● WHAT NEEDS TO BE DONE
Once you have read the entries, please say how many lines hold the string "Cmmm", giving the number only.

● RECORD EXTRACTS
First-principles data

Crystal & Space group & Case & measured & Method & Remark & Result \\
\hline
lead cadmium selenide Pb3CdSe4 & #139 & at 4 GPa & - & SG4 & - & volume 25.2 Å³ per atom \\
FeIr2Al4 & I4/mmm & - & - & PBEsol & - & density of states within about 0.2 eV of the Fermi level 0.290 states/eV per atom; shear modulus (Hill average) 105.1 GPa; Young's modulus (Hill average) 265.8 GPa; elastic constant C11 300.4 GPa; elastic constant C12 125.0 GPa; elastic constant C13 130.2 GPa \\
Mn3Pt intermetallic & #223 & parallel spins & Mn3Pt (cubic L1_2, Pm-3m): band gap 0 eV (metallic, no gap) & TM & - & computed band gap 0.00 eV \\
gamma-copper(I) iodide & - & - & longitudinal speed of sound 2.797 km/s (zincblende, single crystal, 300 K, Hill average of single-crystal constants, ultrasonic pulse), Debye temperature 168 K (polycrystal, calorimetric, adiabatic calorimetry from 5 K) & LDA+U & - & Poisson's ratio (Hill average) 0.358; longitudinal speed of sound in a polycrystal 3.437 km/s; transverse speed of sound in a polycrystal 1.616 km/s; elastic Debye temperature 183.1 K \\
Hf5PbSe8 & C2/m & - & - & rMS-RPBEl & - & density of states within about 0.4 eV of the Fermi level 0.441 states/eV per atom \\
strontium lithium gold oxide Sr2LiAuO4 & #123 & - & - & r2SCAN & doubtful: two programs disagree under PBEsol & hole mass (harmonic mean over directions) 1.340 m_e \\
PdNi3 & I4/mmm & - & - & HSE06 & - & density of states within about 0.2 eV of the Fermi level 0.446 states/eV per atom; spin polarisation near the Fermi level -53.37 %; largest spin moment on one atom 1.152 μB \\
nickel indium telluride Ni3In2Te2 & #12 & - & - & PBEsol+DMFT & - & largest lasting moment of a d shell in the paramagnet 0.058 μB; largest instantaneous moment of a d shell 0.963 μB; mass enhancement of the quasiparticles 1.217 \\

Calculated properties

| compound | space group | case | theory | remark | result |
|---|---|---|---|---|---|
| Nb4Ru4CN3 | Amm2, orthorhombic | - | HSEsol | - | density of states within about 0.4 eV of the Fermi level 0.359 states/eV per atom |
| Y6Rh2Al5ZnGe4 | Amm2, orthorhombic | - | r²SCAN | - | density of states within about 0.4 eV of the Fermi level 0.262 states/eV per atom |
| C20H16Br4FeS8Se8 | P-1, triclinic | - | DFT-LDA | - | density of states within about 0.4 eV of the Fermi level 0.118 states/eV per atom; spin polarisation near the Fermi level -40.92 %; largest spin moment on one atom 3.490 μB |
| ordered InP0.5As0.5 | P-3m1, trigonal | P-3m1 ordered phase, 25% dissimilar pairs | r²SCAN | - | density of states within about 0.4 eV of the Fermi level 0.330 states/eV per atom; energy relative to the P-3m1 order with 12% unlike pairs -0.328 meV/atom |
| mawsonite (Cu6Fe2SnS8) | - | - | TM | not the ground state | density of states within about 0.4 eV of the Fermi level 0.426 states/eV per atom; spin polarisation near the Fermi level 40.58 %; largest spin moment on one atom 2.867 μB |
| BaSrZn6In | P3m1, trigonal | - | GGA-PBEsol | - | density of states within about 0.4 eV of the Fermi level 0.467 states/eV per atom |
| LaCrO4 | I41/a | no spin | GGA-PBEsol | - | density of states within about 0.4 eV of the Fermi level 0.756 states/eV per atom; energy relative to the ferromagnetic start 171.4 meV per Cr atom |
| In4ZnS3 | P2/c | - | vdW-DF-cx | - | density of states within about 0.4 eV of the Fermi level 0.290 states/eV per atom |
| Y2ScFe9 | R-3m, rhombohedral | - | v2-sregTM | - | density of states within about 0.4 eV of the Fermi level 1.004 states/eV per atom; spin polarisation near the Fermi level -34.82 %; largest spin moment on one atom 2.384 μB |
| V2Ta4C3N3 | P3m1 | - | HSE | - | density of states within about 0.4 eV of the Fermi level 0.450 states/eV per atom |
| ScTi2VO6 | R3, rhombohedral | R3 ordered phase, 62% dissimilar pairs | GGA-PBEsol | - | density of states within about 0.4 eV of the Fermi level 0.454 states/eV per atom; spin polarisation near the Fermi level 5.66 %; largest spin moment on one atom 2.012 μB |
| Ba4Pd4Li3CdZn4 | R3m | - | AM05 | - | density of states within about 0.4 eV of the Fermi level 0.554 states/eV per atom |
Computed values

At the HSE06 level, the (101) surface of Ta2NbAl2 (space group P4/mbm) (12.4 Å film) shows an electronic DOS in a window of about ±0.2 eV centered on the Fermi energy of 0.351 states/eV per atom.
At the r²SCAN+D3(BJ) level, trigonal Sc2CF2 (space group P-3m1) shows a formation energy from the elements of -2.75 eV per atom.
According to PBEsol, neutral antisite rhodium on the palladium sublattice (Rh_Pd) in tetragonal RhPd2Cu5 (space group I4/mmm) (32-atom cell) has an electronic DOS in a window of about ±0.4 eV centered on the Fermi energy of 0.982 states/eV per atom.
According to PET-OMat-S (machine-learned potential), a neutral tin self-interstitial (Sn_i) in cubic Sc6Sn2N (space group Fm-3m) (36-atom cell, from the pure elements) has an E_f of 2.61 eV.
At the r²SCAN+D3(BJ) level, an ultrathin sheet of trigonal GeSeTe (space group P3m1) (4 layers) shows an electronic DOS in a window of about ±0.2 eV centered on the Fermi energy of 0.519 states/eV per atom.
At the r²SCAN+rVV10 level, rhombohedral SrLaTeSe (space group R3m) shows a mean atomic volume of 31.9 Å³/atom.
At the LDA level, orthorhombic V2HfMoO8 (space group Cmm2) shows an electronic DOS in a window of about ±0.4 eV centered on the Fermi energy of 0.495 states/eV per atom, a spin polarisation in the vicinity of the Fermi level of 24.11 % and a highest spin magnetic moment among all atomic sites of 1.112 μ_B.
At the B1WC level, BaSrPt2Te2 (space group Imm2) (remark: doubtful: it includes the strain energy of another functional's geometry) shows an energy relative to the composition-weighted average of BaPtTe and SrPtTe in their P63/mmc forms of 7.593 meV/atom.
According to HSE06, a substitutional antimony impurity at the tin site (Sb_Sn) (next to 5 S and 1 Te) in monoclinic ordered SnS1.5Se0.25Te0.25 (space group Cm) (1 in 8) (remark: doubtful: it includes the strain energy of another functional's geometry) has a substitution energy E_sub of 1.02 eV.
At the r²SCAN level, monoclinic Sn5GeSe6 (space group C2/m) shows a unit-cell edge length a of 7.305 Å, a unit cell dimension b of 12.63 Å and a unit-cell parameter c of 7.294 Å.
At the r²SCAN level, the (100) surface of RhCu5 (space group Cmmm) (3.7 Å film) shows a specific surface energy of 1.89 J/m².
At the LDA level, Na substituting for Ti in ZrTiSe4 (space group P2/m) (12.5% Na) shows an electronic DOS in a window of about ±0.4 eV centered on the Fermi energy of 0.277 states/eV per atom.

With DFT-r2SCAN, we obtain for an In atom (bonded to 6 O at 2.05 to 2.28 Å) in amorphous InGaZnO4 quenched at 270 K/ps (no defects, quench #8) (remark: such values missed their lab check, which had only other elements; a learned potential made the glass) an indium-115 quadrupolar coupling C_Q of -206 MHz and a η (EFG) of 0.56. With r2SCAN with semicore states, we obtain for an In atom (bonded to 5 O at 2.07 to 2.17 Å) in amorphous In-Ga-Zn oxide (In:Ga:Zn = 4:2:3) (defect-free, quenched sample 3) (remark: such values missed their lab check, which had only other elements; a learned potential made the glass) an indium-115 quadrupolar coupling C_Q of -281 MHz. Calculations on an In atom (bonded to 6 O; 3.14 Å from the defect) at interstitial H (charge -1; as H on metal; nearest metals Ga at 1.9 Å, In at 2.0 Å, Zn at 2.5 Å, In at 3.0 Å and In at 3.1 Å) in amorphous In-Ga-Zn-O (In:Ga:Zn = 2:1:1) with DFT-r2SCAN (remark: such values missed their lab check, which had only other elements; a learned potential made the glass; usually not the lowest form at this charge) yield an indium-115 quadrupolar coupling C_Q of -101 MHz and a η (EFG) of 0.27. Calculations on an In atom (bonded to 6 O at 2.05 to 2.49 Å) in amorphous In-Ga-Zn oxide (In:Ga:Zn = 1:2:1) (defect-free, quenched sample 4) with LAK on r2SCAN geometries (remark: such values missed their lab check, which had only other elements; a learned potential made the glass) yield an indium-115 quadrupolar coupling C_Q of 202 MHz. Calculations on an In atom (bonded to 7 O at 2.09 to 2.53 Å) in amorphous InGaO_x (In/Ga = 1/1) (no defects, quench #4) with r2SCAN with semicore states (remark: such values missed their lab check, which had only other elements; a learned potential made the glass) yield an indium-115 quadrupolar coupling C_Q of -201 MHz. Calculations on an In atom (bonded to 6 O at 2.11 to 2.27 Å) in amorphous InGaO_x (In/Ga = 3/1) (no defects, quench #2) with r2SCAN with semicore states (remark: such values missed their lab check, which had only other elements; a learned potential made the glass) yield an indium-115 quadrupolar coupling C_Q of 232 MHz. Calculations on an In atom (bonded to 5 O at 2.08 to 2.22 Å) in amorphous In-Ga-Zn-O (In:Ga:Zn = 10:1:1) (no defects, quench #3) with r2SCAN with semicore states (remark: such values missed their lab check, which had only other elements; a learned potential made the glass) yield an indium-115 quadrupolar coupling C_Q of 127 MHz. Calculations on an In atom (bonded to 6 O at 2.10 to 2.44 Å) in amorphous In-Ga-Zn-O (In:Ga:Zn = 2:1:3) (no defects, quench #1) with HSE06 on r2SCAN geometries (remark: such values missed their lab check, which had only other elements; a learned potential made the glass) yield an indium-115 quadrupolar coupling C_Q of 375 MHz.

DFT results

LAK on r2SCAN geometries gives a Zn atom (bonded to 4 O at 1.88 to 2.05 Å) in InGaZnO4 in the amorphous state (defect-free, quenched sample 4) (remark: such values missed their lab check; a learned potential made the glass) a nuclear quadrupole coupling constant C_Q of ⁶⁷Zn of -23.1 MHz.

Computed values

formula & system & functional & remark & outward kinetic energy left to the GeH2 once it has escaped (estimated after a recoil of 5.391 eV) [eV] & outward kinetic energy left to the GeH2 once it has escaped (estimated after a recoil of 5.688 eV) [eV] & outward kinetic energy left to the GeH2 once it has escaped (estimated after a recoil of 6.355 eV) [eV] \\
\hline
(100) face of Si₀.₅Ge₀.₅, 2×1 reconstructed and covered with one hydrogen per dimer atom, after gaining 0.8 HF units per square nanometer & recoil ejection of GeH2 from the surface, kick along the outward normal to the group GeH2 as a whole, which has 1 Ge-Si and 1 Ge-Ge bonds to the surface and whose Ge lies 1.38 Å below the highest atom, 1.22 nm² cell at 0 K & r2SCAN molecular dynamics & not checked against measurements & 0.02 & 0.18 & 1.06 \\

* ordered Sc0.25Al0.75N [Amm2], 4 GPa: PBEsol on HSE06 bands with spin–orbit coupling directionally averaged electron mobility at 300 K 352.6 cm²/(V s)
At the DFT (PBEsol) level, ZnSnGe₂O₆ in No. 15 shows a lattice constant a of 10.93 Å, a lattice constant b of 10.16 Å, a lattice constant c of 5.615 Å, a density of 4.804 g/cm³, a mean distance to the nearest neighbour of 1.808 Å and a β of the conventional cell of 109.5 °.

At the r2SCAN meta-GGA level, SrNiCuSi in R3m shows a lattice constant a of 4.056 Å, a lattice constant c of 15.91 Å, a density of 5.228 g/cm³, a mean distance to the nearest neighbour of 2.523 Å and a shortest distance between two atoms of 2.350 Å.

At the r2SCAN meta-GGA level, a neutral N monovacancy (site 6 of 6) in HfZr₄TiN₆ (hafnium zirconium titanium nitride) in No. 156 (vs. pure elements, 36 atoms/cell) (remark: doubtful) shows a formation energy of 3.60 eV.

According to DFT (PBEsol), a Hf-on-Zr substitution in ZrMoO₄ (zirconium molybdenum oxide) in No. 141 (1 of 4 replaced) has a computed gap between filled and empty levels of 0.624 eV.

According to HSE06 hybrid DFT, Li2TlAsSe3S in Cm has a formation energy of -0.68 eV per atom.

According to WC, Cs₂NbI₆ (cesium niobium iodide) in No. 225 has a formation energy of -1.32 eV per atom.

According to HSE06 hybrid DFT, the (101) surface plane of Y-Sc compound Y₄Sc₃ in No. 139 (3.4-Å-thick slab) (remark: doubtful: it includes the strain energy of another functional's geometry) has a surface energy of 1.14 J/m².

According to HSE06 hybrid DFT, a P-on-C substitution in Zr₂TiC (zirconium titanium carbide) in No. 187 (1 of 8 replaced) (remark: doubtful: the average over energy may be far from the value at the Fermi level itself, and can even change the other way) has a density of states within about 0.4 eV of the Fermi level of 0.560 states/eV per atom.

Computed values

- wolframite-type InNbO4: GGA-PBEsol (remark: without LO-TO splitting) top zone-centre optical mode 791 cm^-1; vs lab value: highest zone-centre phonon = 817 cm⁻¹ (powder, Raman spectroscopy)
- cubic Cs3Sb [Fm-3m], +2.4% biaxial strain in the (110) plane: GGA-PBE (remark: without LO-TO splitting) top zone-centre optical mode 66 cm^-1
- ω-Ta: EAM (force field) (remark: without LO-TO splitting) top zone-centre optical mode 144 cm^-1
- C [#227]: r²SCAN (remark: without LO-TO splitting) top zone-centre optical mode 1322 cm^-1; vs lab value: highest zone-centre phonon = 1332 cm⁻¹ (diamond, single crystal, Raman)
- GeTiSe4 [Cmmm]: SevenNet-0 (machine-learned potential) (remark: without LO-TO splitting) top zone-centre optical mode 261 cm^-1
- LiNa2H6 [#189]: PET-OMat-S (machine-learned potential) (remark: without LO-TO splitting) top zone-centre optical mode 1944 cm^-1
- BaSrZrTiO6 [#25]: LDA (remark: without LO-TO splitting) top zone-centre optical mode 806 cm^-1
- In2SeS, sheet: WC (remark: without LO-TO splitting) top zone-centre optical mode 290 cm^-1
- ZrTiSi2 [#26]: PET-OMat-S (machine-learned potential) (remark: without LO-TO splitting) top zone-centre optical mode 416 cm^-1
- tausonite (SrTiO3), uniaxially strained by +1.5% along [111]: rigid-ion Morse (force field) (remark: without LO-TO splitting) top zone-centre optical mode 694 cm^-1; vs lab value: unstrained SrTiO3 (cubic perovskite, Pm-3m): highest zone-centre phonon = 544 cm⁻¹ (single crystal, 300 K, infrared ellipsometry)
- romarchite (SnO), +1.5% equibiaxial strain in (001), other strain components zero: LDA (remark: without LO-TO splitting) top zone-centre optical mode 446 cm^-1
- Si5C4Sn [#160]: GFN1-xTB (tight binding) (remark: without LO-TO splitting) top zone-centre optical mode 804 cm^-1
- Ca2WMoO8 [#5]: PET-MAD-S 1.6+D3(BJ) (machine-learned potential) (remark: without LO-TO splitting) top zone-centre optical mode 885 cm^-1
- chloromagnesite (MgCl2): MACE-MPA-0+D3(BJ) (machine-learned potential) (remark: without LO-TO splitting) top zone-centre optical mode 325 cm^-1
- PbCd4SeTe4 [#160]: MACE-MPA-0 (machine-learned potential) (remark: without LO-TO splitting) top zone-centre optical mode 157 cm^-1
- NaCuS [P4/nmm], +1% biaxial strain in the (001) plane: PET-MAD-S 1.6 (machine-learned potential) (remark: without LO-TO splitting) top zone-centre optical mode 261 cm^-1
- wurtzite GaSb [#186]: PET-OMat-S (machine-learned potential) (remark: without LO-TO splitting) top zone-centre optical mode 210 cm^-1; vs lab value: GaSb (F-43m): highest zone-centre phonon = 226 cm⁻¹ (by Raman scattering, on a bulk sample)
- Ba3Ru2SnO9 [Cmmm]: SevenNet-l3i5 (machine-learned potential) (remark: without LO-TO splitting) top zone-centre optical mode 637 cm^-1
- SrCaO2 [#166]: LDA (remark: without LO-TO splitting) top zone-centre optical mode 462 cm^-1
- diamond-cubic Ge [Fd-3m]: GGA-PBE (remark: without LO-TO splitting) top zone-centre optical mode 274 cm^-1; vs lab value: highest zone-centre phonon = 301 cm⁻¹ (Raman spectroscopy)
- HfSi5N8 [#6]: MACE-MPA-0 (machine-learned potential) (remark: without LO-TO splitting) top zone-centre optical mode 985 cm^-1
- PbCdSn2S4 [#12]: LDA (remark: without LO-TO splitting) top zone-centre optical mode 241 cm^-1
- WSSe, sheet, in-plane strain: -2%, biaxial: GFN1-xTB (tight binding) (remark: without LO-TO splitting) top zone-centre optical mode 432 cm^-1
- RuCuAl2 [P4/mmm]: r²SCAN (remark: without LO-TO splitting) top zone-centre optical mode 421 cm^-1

● WRITTEN SOLUTION
3